Instructions to follow:
Take each line of the records below that contains the string "atom" and copy it.

[Start of section]

## La2MgC4 in P4/mbm, (210) surface
r2SCAN results
surface energy per unit area: 1.08 J m⁻²

## Li₂SrCa₂Ge₂Te₄Se₂ in R-3m, #166
r²SCAN+rVV10 results
mass density: 4.71 g/cm^3
decomposition energy (negative if stable): 84 meV per atom
E_coh: 3.79 eV per atom

## Be₂HfO₄ in C222, #21
r2SCAN results
G: 110 GPa
Young's modulus (Y): 283 GPa

## BaNi2P4 in Immm
r2SCAN results
atomic volume: 17.5 Å³/atom

## ScGaRh₂O₆ in R3, #146
r2SCAN results
B0: 216 GPa

## L12 Ni₃Pd
r2SCAN results
magnetic moment: 0.68 μB/atom
expt.: Ni0.75Pd0.25 (alloy, Fm-3m): saturation moment per atom 0.59 μB

## V5S8 in C2/m
r2SCAN results
atomic volume: 19.2 Å³/atom

## Ca₂CuNi₂V₃O₁₂ in C2/c, #15
r²SCAN+U results
remark: without scattering by spins
κL along a at 300 K (BTE, r2SCAN+U): 2.18 W m⁻¹ K⁻¹
κ_lat,b (300 K, BTE, r²SCAN+U): 1.85 W m⁻¹ K⁻¹
κph ∥ c (300 K, BTE, r2SCAN with Hubbard U): 1.95 W m⁻¹ K⁻¹
lattice thermal conductivity along the most conductive direction at 300 K (BTE, r2SCAN+U): 2.33 W m⁻¹ K⁻¹
average κL at 300 K without isotope scattering (r2SCAN+U, phonon BTE): 2.00 W m⁻¹ K⁻¹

[End of section]

Written reply:
decomposition energy (negative if stable): 84 meV per atom
E_coh: 3.79 eV per atom
atomic volume: 17.5 Å³/atom
magnetic moment: 0.68 μB/atom
expt.: Ni0.75Pd0.25 (alloy, Fm-3m): saturation moment per atom 0.59 μB
atomic volume: 19.2 Å³/atom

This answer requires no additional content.